Another Rotation Domino Falls


A major Reds grievance on Twitter—and what a 2018 phrase that is—about last season stemmed from confusion: Why did a rebuilding team destined for 94 defeats permit a journeyman (Tim Adleman) and a 34-year-old (Scott Feldman) to pace the pitching staff in innings pitched? Yes, those are the same Tim Adleman that now pitches for the Korea Baseball Organization’s Samsung Lions and the same Scott Feldman that remains a free agent as baseball nears the All-Star Break.

None of the Reds’ touted young pitchers cracked 100 innings in the majors in 2017. Luis Castillo (89.1 innings) and Sal Romano (87) were admittedly close—the former skipped Triple-A entirely, while the latter accumulated 49.1 frames before being promoted—but they were the exceptions. Former first round pick and future Louisville Bat Hall of Famer Robert Stephenson netted 84.2 innings, but only 11 starts. Cody Reed, one of the prized pieces acquired when Johnny Cueto was traded to the Royals in July 2015, garnered one start. Meanwhile, 40-year-old Bronson Arroyo started 14 games. In the Reds’ defense, they did provide starting opportunities to Amir Garrett and Rookie Davis (remember him?) out of spring training, but both pitched their way out of the rotation through a combination of injuries and poor performance. Nonetheless, 2017 remains an opportunity missed.

In 2018, much-needed young arm categorizing has occurred in place of veteran favoritism. Adleman, Feldman, and Arroyo are long gone. Castillo, Romano, and hyped right-hander Tyler Mahle have made 16 starts apiece and rank third, second, and first on the team respectively in innings pitched. Garrett (2.59 ERA, 49 strikeouts in 41.2 innings) has thrived in the bullpen. Anthony DeSclafani, a solid rotation mainstay from 2015-16, has returned from injury and looked (mostly) like his former self through four starts. An ineffective and probably washed-up Homer Bailey made way for a more effective Matt Harvey—who has allowed three earned runs or fewer in three straight starts—an impending free agent who likely has a maximum of a month worth of starts remaining as a Red before he’s shipped off to a contender, which (hopefully) clears a path for Stephenson or Reed’s latest audition.

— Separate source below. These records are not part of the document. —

| crystal | space group | case | functional | remark | result |
|---|---|---|---|---|---|
| w-aluminum nitride | - | substitutional Bi on the Al site, neutral point defects, number density 1·10²⁰ cm⁻³ | PBEsol (partly with r2SCAN force constants) + T-matrix and Boltzmann transport | the same calculation in r2SCAN missed its lab check | lattice thermal conductivity at 300 K (perpendicular to c) 88.1 W/(m K); lattice thermal conductivity at 300 K (along c) 91.8 W/(m K) |
| non-polar orthorhombic (Pbcn) HfO2 with Si on 6.25% of the cation sites | - | stress-free, one quasi-random Hf30Si2O64 cell | DFT-r2SCAN | not checked against measurements | shortest edge of the pseudocubic cell 4.868 Å; middle edge of the pseudocubic cell 5.162 Å; longest edge of the pseudocubic cell 5.670 Å |
| HNMe2 adsorbed on amorphous Al2O3 with 7.2 OH per nm² | - | undissociated, 0.90 molecules/nm² | r2SCAN+rVV10 | not checked against measurements; one small patch, and a learned potential made the glass; the surface is metastable, as it has a lower form | adsorption energy (negative if bound) -1.51 eV |
| amorphous RuO₂ film on Ru(0001) bearing 3.8 OH/nm² (model of the native oxide on Ru) | - | reaction MoCl5 → MoCl4* + Cl* at a full inhibitor layer of (dimethylamino)trimethylsilane (bound by SiMe3(NMe2) + H* → SiC3H9* + C2H7N; 2.5 per nm²), less one molecule per cell,, 1.57 nm² supercell, gas pressure 10 Pa | transition-state theory on r2SCAN+rVV10 | not checked against measurements; one patch of a glass that a learned potential made; the product can fall back, so it assumes a further step that takes 1 s; with estimated vibrations | log10 of the net rate per site in s⁻¹, ignoring competing reactions (250 °C) -1.2; log10 of the net rate per site in s⁻¹, ignoring competing reactions (400 °C) -4.1; log10 of the net rate per site in s⁻¹, ignoring competing reactions (550 °C) -6.0 |
| HF-induced Si-Br cleavage in Si(SiH₃)₃-Br (halogen-etched Si cluster model, aqueous) | - | 1 M etchant, 3 more waters treated explicitly, associative channel | B3LYP-D4/C-PCM | this method missed its lab check; rough, as its top isn't a saddle | Gibbs energy rise at 25 °C (between the two points that set ωB97M-V's barrier) 31.4 kJ/mol |
| WRh₃ | P6₃/mmc, no. 194 | relaxed using the r2SCAN functional | PBEsol + Boltzmann transport with a constant mean free path | not checked against measurements | transverse orbital magnetoresistance Δρ/ρ (averaged over three axes, with field times mean free path at 100 T nm) 1.3 %; transverse orbital magnetoresistance Δρ/ρ (averaged over three axes, with field times mean free path at 1000 T nm) 38 %; longitudinal orbital magnetoresistance Δρ/ρ (averaged over three axes, with field times mean free path at 100 T nm) 0.38 %; longitudinal orbital magnetoresistance Δρ/ρ (averaged over three axes, with field times mean free path at 1000 T nm) 7.6 % |
| methyl-functionalized amorphous SiO₂ (model of SiOCH) with 2.8 Si-CH₃/nm² and 1.4 OH/nm² | - | reaction [C2H3O2]* + Ru(EtCp)(NC4H4) → EtCp* + [C2H3O2]Ru(NC4H4) (Ru(EtCp)(NC4H4) = (ethylcyclopentadienyl)(pyrrolyl)ruthenium) at a full inhibitor layer of acetic acid (bound by AcOH + OH* → C2H3O2* + H2O; 0.7 per nm²), cell footprint 1.45 nm² | ωB97M-V//r2SCAN+rVV10 | not checked against measurements; one patch of a glass that a learned potential made; the by-product is still bonded; the slab may have a lower form | reaction energy (from the separated reactants to an intermediate that still holds the by-product) 2.29 eV |
| β-Si₃N₄(0001) with 6.0 surface NH₂ and 6.0 surface NH species per square nanometre | - | reaction N-H* + GaEt3 → N-GaEt2* + C2H6 (first ligand exchange), cell cross-section 1.50 nm² parallel to the surface | ωB97M-V//r2SCAN+rVV10 | r2SCAN+rVV10 missed its lab check on barriers | activation barrier (from the adsorbed state) 1.57 eV; transition-state energy (relative to the separated reactants) 0.34 eV; reverse barrier (from the adsorbed products) 1.59 eV; overall barrier (largest rise from any state to a later one, desorption included) 1.57 eV |
| a-Ta₂O₅ with a surface OH coverage of 4.7 per nm² | - | reaction Mo(cht)(CO)3 → Mo(cht)(CO)2* + CO (Mo(cht)(CO)3 = tricarbonyl(cycloheptatriene)molybdenum), cell footprint 1.27 nm² | optB88-vdW//r2SCAN+rVV10 | r2SCAN+rVV10 missed its lab check on barriers; one patch of a glass that a learned potential made; other bonds change too; the slab has a lower form | activation barrier (from the adsorbed state) 1.60 eV; transition-state energy (relative to the separated reactants) 0.06 eV |
| the gas-phase dissociative ionization e⁻ + BMe(AsH3) → B(AsH3) + CH3⁺ + 2 e⁻ | - | - | r2SCAN-D4//ωB97X-D3(BJ) | not checked against measurements; a ground state's spin is unsure | thermochemical threshold energy at 0 K 13.57 eV |
| O₂* dissociation to 2 O* on the Ir(111) surface covered with 1.9 EtCp per nm² | - | 1.61 nm² of surface per periodic cell | rev-vdW-DF2 | this method missed its lab check on clean surfaces' barriers | activation barrier from the adsorbed reactant 0.10 eV; reverse activation barrier from the separately adsorbed products 2.42 eV |
| gaseous N,N'-diisopropylformamidine (HiPr-fmd) | - | N atom (bonded to 2 C), isolated gas-phase molecule | r2SCAN on r2SCAN+rVV10 geometries | - | Bader charge of N (ground state) -1.29 e; Bader charge of N (with the core hole, counting its charge) -1.16 e |
| low-density a-InGaZnO₄ model with ρ = 5.53 g·cm⁻³ | - | O atom (bonded to 4 In; 3.52 Å from the defect) at interstitial H (charge +1; as a hydroxyl; nearest metals Zn at 2.6 Å, In at 2.7 Å, In at 2.8 Å, Ga at 3.2 Å and Ga at 3.2 Å) | DFT-r2SCAN | not checked against measurements; a learned potential made the glass; includes a lasting rearrangement of the glass; without the cell's charged background, about 0.2 eV higher per unit of positive charge; with the core hole its sign may differ | initial-state O 1s binding-energy shift (relative to its element's mean in the defect-free film) -0.20 eV; initial-state O 1s binding-energy shift (relative to the same atom without the defect) 0.26 eV |
| amorphous In₂O₃ | - | In atom (bonded to 5 O; to 6 O without the defect; 2.06 Å from the defect) at an O vacancy (charge +2; the missing O was bonded to 3 In; nearest metals In at 2.1 Å, In at 2.1 Å, In at 2.3 Å, In at 3.5 Å and In at 3.6 Å) | LAK on r2SCAN geometries | such values missed their lab check, which had only other elements; a learned potential made the glass; includes a lasting rearrangement of the glass | quadrupole coupling C_Q of ¹¹⁵In 219 MHz |
| gas-phase conversion of MoCl₅ to Mo(NH₂NH)Cl₄ via protonolysis by N₂H₄ with release of HCl | - | - | ωB97X-D3(BJ) | - | reaction entropy at 298 K and 1 bar -24.3 J/(mol K); zero-point contribution to the reaction enthalpy -9.1 kJ/mol |
| Ge(110), with one H on each top Ge atom | - | etch step (*Ge)(*GeH)2GeH + HCl(g) → (*Ge)(*GeH)GeHCl + *GeH2 (HCl breaking the Ge-Ge chain bond), 1.36 nm² cell | r2SCAN+rVV10 | not checked against measurements | adsorption energy before reaction (negative if bound) -0.15 eV; reaction energy (from the separated reactants to the product) 0.40 eV |
| gas-phase dissociative electron attachment e⁻ + GeMe3(CH2Ph) → GeMe2(CH2Ph) + CH3⁻ | - | - | ωB97M-V//ωB97X-D3(BJ) | not checked against measurements | thermochemical threshold energy at 0 K 3.37 eV |
| SiHCl₂ adsorbed on the SiCl-precovered Si-terminated CoSi₂(111) surface (5.4 SiCl/nm²) | - | 1.12 nm² of surface per periodic cell | RPBE//rev-vdW-DF2 | the same calculation in rev-vdW-DF2 missed its lab check on clean surfaces | formation energy (against HCl(g), SiH4(g) and H2(g)) -0.98 eV; change in adsorption energy from the clean surface (positive if weaker) 0.75 eV |
| unsupported 6-cation-layer Hf₀.₅Zr₀.₅O₂ (101) slab cleaved from the tetragonal P42/nmc phase | - | indexed on a 3.6 × 3.6 × 5.2 Å cell, Hf and Zr in alternate planes, bare, doped with 1 Si for Hf per 45 Å² cell, dopants in the outermost cation layer | r2SCAN+rVV10 | not checked against measurements; the doped film is only metastable; the k-mesh can miss a band edge | ionisation energy (face near the dopants) 7.45 eV; ionisation energy (far face) 6.59 eV; electron affinity (face near the dopants) 3.68 eV; electron affinity (far face) 2.82 eV; theoretical band gap (counting any surface states) 3.8 eV |
| dissociative attachment of a free electron to TaOF₂ (gas phase, products TaF₂⁻ and O) | - | - | ωB97M-V//ωB97X-D3(BJ) | not checked against measurements; a ground state's spin is unsure | thermochemical threshold energy at 0 K 6.42 eV |
| gas-phase ligand exchange Rh(hfac)(CO)2 + AlH3 → RhH(CO)2 + AlH2(hfac) | - | hfac: hexafluoroacetylacetonate | transition-state theory with Eckart tunneling on PBE0-D3(BJ)//ωB97X-D3(BJ) | not checked against measurements; in ωB97M-V at 300 °C it's limited by collisions, so only an upper bound; overstated, as the saddle lies below the reactants; the pair may be trapped as a complex | log10 of the rate constant in cm³ molecule⁻¹ s⁻¹ (100 °C, high-pressure limit) -9.4; log10 of the rate constant in cm³ molecule⁻¹ s⁻¹ (200 °C, high-pressure limit) -9.3; log10 of the rate constant in cm³ molecule⁻¹ s⁻¹ (300 °C, high-pressure limit) -9.3; log10 of the rate constant in cm³ molecule⁻¹ s⁻¹ (400 °C, high-pressure limit) -9.2 |
| amorphous Ga₂O₃ | - | Ga atom (bonded to 6 O; to 5 O without the defect; 3.86 Å from the defect) at an O vacancy holding two H (charge 0; as two H on metals; the missing O was bonded to 3 Ga; nearest metals Ga at 1.7 Å, Ga at 1.9 Å, Ga at 2.1 Å, Ga at 2.9 Å and Ga at 3.2 Å) | HSE06 on r2SCAN geometries | such values missed their lab check; a learned potential made the glass | quadrupole coupling C_Q of ⁷¹Ga 30.0 MHz |
| Ta | Im3̄m, no. 229 | [11̄1] step on the (110) surface, unreconstructed, monatomic step, from vicinal (4 3 1̄), terrace width 9.4 Å | DFT-PBEsol | - | lowering of the step energy by relaxation (per period) 147 meV; number of missing neighbours per period (within 3.41 Å, beyond the terraces') 2; step period 2.84 Å; step height 2.32 Å |
| amorphous indium gallium zinc oxide with an atomic ratio of In:Ga:Zn = 2:3:1 | - | In atom (bonded to 5 O; to 4 O without the defect; 2.53 Å from the defect) at interstitial H (charge -1; as a hydroxyl; nearest metals Zn at 2.4 Å, In at 2.5 Å, In at 2.5 Å, In at 2.6 Å and In at 2.9 Å) | DFT-r2SCAN | such values missed their lab check, which had only other elements; a learned potential made the glass; metals trap two of the electrons, and in HSE06 such forms are almost never as stable as charge +1; includes a lasting rearrangement of the glass | quadrupole coupling C_Q of ¹¹⁵In 252 MHz; field-gradient asymmetry η 0.54 |
| Si(111), with one F on each top Si atom | - | - | HSE06//r2SCAN+rVV10 | an idealized termination; a thin slab's edges, which may be those of its other face | valence band maximum relative to the vacuum level -7.06 eV; conduction band minimum relative to the vacuum level -5.48 eV |
| single gas-phase pair of neutral C and Cs atoms | - | state: lowest found, energy reference: free atoms | scalar-relativistic PBE0 | not checked against measurements | interaction energy (0.45 Å apart) 945.2 eV; interaction energy (0.5 Å apart) 705.9 eV; interaction energy (0.6 Å apart) 407.7 eV; interaction energy (0.7 Å apart) 249.5 eV; interaction energy (0.8 Å apart) 160.7 eV; interaction energy (0.9 Å apart) 106.2 eV |
| clean TiN(100) | - | reaction MoO2Cl2 → MoO2Cl* + Cl* at a full inhibitor layer of hexafluoroacetylacetone (enol) (bound by Hhfac → C5HO2F6* + ½ H2; 2.8 per nm²), cell footprint 1.78 nm² | optB88-vdW//r2SCAN+rVV10 | not checked against measurements | reaction energy (from the separated reactants to the adsorbed products) 0.33 eV |
| insertion reaction Al(CH₃)₃ + SiH₂ → Al(SiH₂CH₃)(CH₃)₂ in the gas phase | - | - | collision theory for hard spheres 5 Å across | not checked against measurements; no saddle was found, and the real rate may be far lower; may be far slower at low pressure | log10 of an upper bound on the rate constant in cm³ molecule⁻¹ s⁻¹ (100 °C, high-pressure limit) -9.3; log10 of an upper bound on the rate constant in cm³ molecule⁻¹ s⁻¹ (200 °C, high-pressure limit) -9.3; log10 of an upper bound on the rate constant in cm³ molecule⁻¹ s⁻¹ (300 °C, high-pressure limit) -9.2; log10 of an upper bound on the rate constant in cm³ molecule⁻¹ s⁻¹ (400 °C, high-pressure limit) -9.2 |
| inward migration of N at the RuAl(100) surface with Al termination | - | 9.8 at./nm² of adsorbed N (7 per simulation cell), surface-to-subsurface migration of the weakest-bound atom between its most stable sites, final depth up to 2.15 Å, others as surface spectators | RPBE on rescaled rev-vdW-DF2 geometries | not checked against measurements | overall barrier (without zero-point energy) 3.14 eV |
| Sn-alloyed CaTiO₃ perovskite with 6 Sn on the Ti sublattice per 8 formula units | - | one SQS supercell relaxed to zero stress, P21 symmetry, pseudocubic a ≤ b ≤ c | DFT-PBEsol | the same calculation in r2SCAN+rVV10 missed its lab check | soft-mode frequency along a 195 cm-1; soft-mode frequency along b 115 cm-1; soft-mode frequency along c 201 cm-1; soft-mode share of the ionic permittivity along a 0.12; soft-mode share of the ionic permittivity along b 0.20; soft-mode share of the ionic permittivity along c 0.16 |
| the reactant complex of the gas-phase protolysis Ir(acac)3 + HCl → Ir(acac)2Cl + Hacac | - | singlet; Hacac: acetylacetone (enol), acac: acetylacetonate | ωB97X-D3(BJ) | - | H-O distance (bond that the reaction forms) 1.78 Å; H-O Mayer bond order (bond that the reaction forms) 0.04 |
| gas-phase reaction [Pb(OiPr)2]2 → 2 Pb(OiPr)2 | - | - | a collision-limit estimate on ωB97M-V//PBE0-D3(BJ) | not checked against measurements | log10 of an upper bound on the high-pressure rate constant in s⁻¹ (200 °C) 0.8; log10 of an upper bound on the high-pressure rate constant in s⁻¹ (300 °C) 4.4; log10 of an upper bound on the high-pressure rate constant in s⁻¹ (400 °C) 6.9 |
Compound	Space group	System	Method	Remark	Result
In(CH3)3 adsorbed on the clean GaN(10-10) surface	-	molecularly adsorbed at 1.01 per nm²	rev-vdW-DF2//r2SCAN+rVV10	not checked against measurements; at best metastable, as a reacted form is lower in r2SCAN+rVV10	electronic adsorption energy ΔE_ads, exothermic negative -1.48 eV
the reaction RhCl(PF3)2* + H* → Rh(PF3)2* + HCl* on Rh(111) precovered with 12.7 H per nm²	-	1.57 nm² cell	harmonic transition-state theory on r2SCAN+rVV10//rev-vdW-DF2	the same calculation in rev-vdW-DF2 missed its lab check on clean surfaces' barriers; the slab's lower magnetic state isn't used; may be too fast, as any rise to the separated fragments isn't counted	lg(kf/s⁻¹) at 200 °C, site-normalised, unit coverages -1.6; lg(kf/s⁻¹) at 300 °C, site-normalised, unit coverages 1.1; lg(kf/s⁻¹) at 400 °C, site-normalised, unit coverages 3.1
the gas-phase silylation TiI4 + SiH2Cl2 → Ti(SiHCl2)I3 + HI	-	-	transition-state theory with Eckart tunneling on ωB97M-V//ωB97X-D3(BJ)	not checked against measurements	log10 of the per-collision reaction probability at 100 °C in the high-pressure limit -30.0; log10 of the per-collision reaction probability at 200 °C in the high-pressure limit -24.6; log10 of the per-collision reaction probability at 300 °C in the high-pressure limit -21.0; log10 of the per-collision reaction probability at 400 °C in the high-pressure limit -18.5
diamond cubic silicon	Fd-3m	Va_Si-H_i, charge 0, spin 1/2, about Cs symmetry, nucleus: Si with 4 Si at 2.36 Å, 5.9 Å from the atom with the most spin, mean of 2 alike	HSE06	the isotropic part lacks core polarization	isotropic HFCC of ²⁹Si -12.0 MHz; ²⁹Si dipolar hyperfine coupling T (A∥ = a_iso + 2T) -1.99 MHz
CaAl2Ge2	P-3m1	r2SCAN structure	r2SCAN+SOC + Boltzmann transport with a constant relaxation time	the same calculation in r2SCAN missed its lab check on Hall coefficients for a constant mean free path; its Fermi surface is small, so slight doping could change this greatly; the mean Hall coefficient's sign depends on the scattering that is assumed; so anisotropic that a polycrystal's value can lie far from the mean	ordinary RH at 295 K (H ∥ a, low-field limit, negative if electron-like) 10.3 ×10⁻¹⁰ m³/C; ordinary weak-field Hall coefficient at 295 K with the field along the c axis (negative for electron-like carriers) -36.6 ×10⁻¹⁰ m³/C; direction-averaged ordinary low-field Hall coefficient RH at 295 K (negative for electrons) -5.32 ×10⁻¹⁰ m³/C
amorphous HfO2 surface with OH at an areal density of 6.7 nm⁻²	-	surface Hf atom (bonded to 6 O, and to Cl of the adsorbate; 1.3 Å below the adsorbate-free surface's top heavy atom) beside reacted Si(nPr)Cl3 (split into C3H7Cl2Si (on O) and Cl (on Hf)), surface coverage 0.84 nm⁻²	r2SCAN ΔSCF on r2SCAN+rVV10 geometries	its lab check passed, but had no case like this; one small patch, and a learned potential made the glass; its calibration, in a metal, may not carry over; other products may be lower; less sure for a transition metal in a compound	BE(Hf 4f7/2) relative to E_vac of the surface prior to adsorption (single-line experimental calibration) 21.46 eV
alpha-arsenic triselenide	-	point defect Ta_i	HSE06	-	nearest-neighbour Ta–Se distance, charge state +4 2.42 Å; nearest-neighbour Ta–Se distance, charge state +1 2.42 Å; nearest-neighbour Ta–Se distance, charge state -1 2.46 Å
β-silicon carbide	-	point defect N_i, 3C polytype, charge 0, spin 1/2, about C2v symmetry, nucleus: Si with 1 N at 1.70 Å and 3 C at 1.85 to 1.90 Å, 2.52 Å from the atom with the most spin, mean of 2 alike	HSE06	the isotropic part lacks core polarization	isotropic HFCC of ²⁹Si -75.8 MHz; ²⁹Si dipolar hyperfine coupling T (A∥ = a_iso + 2T) -4.55 MHz
one Kr atom on freestanding O-doped porous graphene (one C₆ ring removed, O substituting for the 6 rim atoms)	-	-	rev-vdW-DF2 on r2SCAN+rVV10 geometries	r2SCAN+rVV10 missed its lab check on the few such cases measured; partly strain, at r2SCAN+rVV10's lattice constant	ΔETS for permeation (vs. free gas) 0.75 eV; activation energy for permeation from the physisorbed state 0.89 eV
P at the Σ5 (001) twist boundary in face-centred cubic Cu	-	0.64 nm² per solute atom	PBEsol	only its sign in r2SCAN was checked against measurements	Rice-Wang change in cleavage work per impurity atom (negative when embrittling), impurity at its minimum-energy site on either cleaved surface -0.57 eV
decomposition of chemisorbed or physisorbed CHNH2 to surface-bound CHNH and H on Hf/N-terminated HfN(100)	-	-	harmonic transition-state theory on optB88-vdW//rev-vdW-DF2	the same calculation in rev-vdW-DF2 missed its lab check on barriers; the program warned about an electronic state	300 °C reverse rate constant per site at unit coverages, log10(k/s⁻¹) -1.5
reaction in water of the HF2⁻ anion with the silicon nitride model compound Si(NHSiH3)2(NH2)-NH2 to break the Si–N bond	-	3 additional explicit water molecules, 1 M etchant, associative mechanism	PBE0-D3(BJ)/SMD//B3LYP-D4	this method missed its lab check; ωB97M-V's Si-N barriers are far below those from measured etch rates	Gibbs energy of activation at 25 °C taken as the largest increase from the reactants or any preceding minimum 37.9 kJ mol⁻¹; log10 of the reaction rate per bond in 1/s from the Eyring equation at 25 °C with 1 M etchant 6.1
the gas-phase dissociative electron attachment e⁻ + 2-C4F6 → CF3CC + CF3⁻	-	parent molecule: hexafluoro-2-butyne	r2SCAN-D4//ωB97X-D3(BJ)	not checked against measurements	0 K thermochemical threshold energy 3.57 eV
neutral Ge–O bond hydrolysis in GeCl3–OGeH3 (GeO2 cluster model) in water	-	pure water, 3 explicit water molecules added, via the associative pathway	PBE0-D3(BJ)/SMD//B3LYP-D4	this method missed its lab check; the vibrations don't confirm a saddle	Gibbs energy of activation at 25 °C taken as the largest increase from the reactants or any preceding minimum 42.0 kJ mol⁻¹; log₁₀(k_TST/s⁻¹) per bond (pure H₂O, 25 °C) 5.4
clean (0001) facet of Ru	-	reaction HfCp(NMe2)3 → C11H22HfN3* + H* (by C-H scission; HfCp(NMe2)3 = (cyclopentadienyl)tris(dimethylamido)hafnium) at a full inhibitor layer of 1,3-dimethylimidazol-2-ylidene (bound by IMe → C5H7N2* + ½ H2; 3.8 per nm²), less one molecule per cell,, slab cell with a surface area of 1.57 nm²	rev-vdW-DF2//r2SCAN+rVV10	not checked against measurements	transition-state energy relative to the separated reactants 0.63 eV; activation energy from the adsorbed state 1.58 eV; transition-state energy difference between the inhibited and uninhibited surfaces (inhibited − uninhibited, each at its best site) 2.96 eV
gaseous WCl5(NCMe)⁺	-	singlet, cation of: (acetonitrile)pentachlorotungsten	ωB97X-D3(BJ)	-	min. W-Cl distance (centre to ligand) 2.185 Å; longest center-to-ligand W–Cl distance 2.247 Å; W–N distance 2.224 Å; smallest ∠(Cl–W–Cl) 89 degrees; largest ∠Cl–W–Cl 165 degrees; smallest ∠(Cl–W–N) 82 degrees
gas-phase reaction GaEt3(OH2) → GaEt3 + H2O	-	-	a collision-limit estimate on ωB97M(2)//PBE0-D3(BJ)	not checked against measurements	upper-bound log10 k(p→∞) at 200 °C, with k in s⁻¹ 12.7
amorphous In-Ga-O with In:Ga = 2:1	-	Ga atom (bonded to 5 O at 1.82 to 2.19 Å), defect-free quenched configuration #1	r2SCAN	such values missed their lab check; a learned potential made the glass	nuclear quadrupole coupling constant C_Q of ⁷¹Ga 24.3 MHz; electric-field-gradient (EFG) asymmetry η 0.17
gas-phase dissociative electron attachment e⁻ + Ti(OiPr)3 → Ti(OiPr)2 + OiPr⁻	-	-	B2GP-PLYP-D3(BJ)//ωB97X-D3(BJ)	not checked against measurements	0 K thermochemical threshold energy 2.99 eV
EtCpH adsorbed on Ni-terminated δ-Ni2Si(100) (axes b < a < c)	-	EtCpH: 1-ethylcyclopentadiene	r2SCAN+rVV10//rev-vdW-DF2	the same calculation in rev-vdW-DF2 missed its lab check on binding energies	harmonic ΔG_ads at 200 °C, 10 Pa -1.05 eV; harmonic ΔG_ads at 300 °C, 10 Pa -0.75 eV; harmonic ΔG_ads at 400 °C, 10 Pa -0.46 eV
amorphous AlOF	-	ligand transfer F* + SiCl2(CH3)2 → Cl* + SiFCl(CH3)2, which hands Cl to a top Al atom (originally bonded to 4 F and 2 O), A = 1.39 nm² per surface cell	r2SCAN+rVV10	this method missed its lab check on barriers; a higher saddle may lie on the way; one site of one small amorphous model; the barrier may be largely the molecule's release from another site; the starting site has a lower form	activation barrier relative to the adsorbed state 1.26 eV; transition-state energy relative to the separated reactants 0.44 eV; barrier for the reverse step, starting from the adsorbed products 1.72 eV; maximum energy climb along the path through desorption, from any state to a later one 1.26 eV
electron ionization of gaseous La(SiH3)Cl2 with neutral loss of LaCl2 to leave SiH3⁺ and 2 free electrons	-	-	ωB97M-V//ωB97X-D3(BJ)	not checked against measurements	0 K thermochemical threshold energy 10.42 eV
V_O near the nitrided SiO2/polar-face 4H-SiC interface	-	d = 3.9 Å into a-SiO2 from interface #1, 4H-SiC(0001) (Si face)/SiO2 (nitrided), site CN = 2 (Si)	HISS	one site in one model; not converged with the cell's size; the same calculation in HSE06 missed its lab check	thermodynamic charge-state transition energy (+2/0) measured from the valence band top of 4H-SiC 0.86 eV
Ru(0001)/amorphous Al2O3/Ru(0001) MIM structure	-	heterointerface 2	PBEsol	one small model of the interface; the same calculation in HSE06 failed its lab check	metal/oxide electron barrier height 1.20 eV
Ge(100)-(2×1):OH,H with one OH and one H per dimer and the OH groups aligned along one side of the row	-	reaction O-H* + Hf(NMe2)4 → O-Hf(NMe2)3* + HNMe2 (first ligand exchange), lateral cell area of 1.28 nm²	r2SCAN+rVV10	this method missed its lab check on barriers; no saddle was found; the barrier from the intact adsorbed state is unknown	E_act, measured from the start of the reaction coordinate 0.00 eV; overall barrier height, largest energy difference between any state and a later, higher one, counting desorption 1.20 eV
AlHF2* → AlHF* + F* on Mo(110)	-	-	r2SCAN+rVV10//rev-vdW-DF2	the same calculation in rev-vdW-DF2 missed its lab check; a bond is so stretched that an adsorbate may be little more than its pieces	activation energy (Ea) relative to the adsorbed reactant state 0.58 eV
boron-doped SiGe (F-43m) with a dopant concentration of 2.2×10²⁰ atoms/cm³ (0.926% of the silicon replaced)	-	ordered-alloy model without spin-orbit coupling, periodic arrangement of neutral dopant atoms, undoped bulk r2SCAN cell dimensions	TASK on r2SCAN geometries	not checked against measurements	depth of the Fermi level below the VBM 0.152 eV; εc − εF 1.247 eV
the reaction Al(CH3CH(CH2)CH3)3* + Ti(CH3)Cl3* → Al(CH3CH(CH2)CH3)3Cl* + Ti(CH3)Cl2* on Al-terminated γ-TiAl(110)	-	-	rev-vdW-DF2	this method missed its lab check; the saddle is only one stage's, and another may be higher; DFT didn't follow the whole path	Ea relative to separately adsorbed reactants 0.53 eV
isolated system of one neutral helium atom and one neutral magnesium atom	-	lowest-energy electronic solution found, head-on encounter, energy as ECM	scalar-relativistic MP2	not checked against measurements	turning-point distance for a collision energy of 1 eV 1.841 Å; turning-point distance for a collision energy of 3 eV 1.361 Å; turning-point distance for a collision energy of 10 eV 1.021 Å; turning-point distance for a collision energy of 30 eV 0.768 Å; turning-point distance for a collision energy of 100 eV 0.4973 Å; turning-point distance for a collision energy of 300 eV 0.2864 Å
α-silicon nitride	P31c	point defect B_i	r2SCAN with HSE06 band edges	a lower state may be missing	q_max (stable charge states) 3 e; q_min (lowest stable charge state) -3 e
gas-phase ligand-exchange reaction Ni(CH2CHCH2)2 + Zn(C2H5)2 → Ni(CH2CHCH2)(C2H5) + Zn(CH2CHCH2)(C2H5)	-	-	PBE0-D3(BJ)//ωB97X-D3(BJ)	not checked against measurements	heat of reaction ΔH at 298 K 90.3 kJ mol⁻¹
bare cubic TaN(100), distorted	-	surface N atom (bonded to 5 Ta; level with the surface's top heavy atom; one of 4 alike)	RPBE ΔSCF on r2SCAN+rVV10 geometries	its lab check passed, but had no case like this; the thin slab distorts; the surface is metastable, as it has a lower form; the slab is probably too thin, so it may be 0.4 eV off	Fermi-referenced N 1s XPS binding energy calibrated to a single measured peak 397.67 eV; ΔEB(N 1s) relative to the substrate line -0.78 eV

Further sorting came earlier this week with the news that Brandon Finnegan, the author of 44 substandard starts since his arrival in the Cueto trade, would be moving to the bullpen after notching a 7.24 ERA in eight starts at Triple-A Louisville. The adjustment makes sense on many levels: Finnegan enjoyed previous high-profile success as a reliever; during his lone full season as a starter in 2016, his 11.4% walk rate was the highest of 71 qualified MLB starting pitchers; and the rotation picture has come into focus since his demotion earlier this season. Mahle and Castillo, and to a lesser extent Romano, have room to grow but have shown consistency over the past month. DeSclafani isn’t going anywhere. And it would be a shock to this author if the front office did not dip into its deep prospect reserves and failed to add a top-of-the-rotation talent via trade prior to next season. Factor in Stephenson, Reed, and the possible addition of another veteran through trade or free agency, and it was clear that Finnegan had fallen way behind in the pecking order.

Good vibrations are all-around in Redsland following the club’s recent seven-game win streak, an impressive run that served as a near-bookend for Cincinnati’s 30-28 record since its season-killing 3-18 beginning. And with a strong offense and sturdy bullpen taking shape, an average rotation is the last step between the Reds and respectability.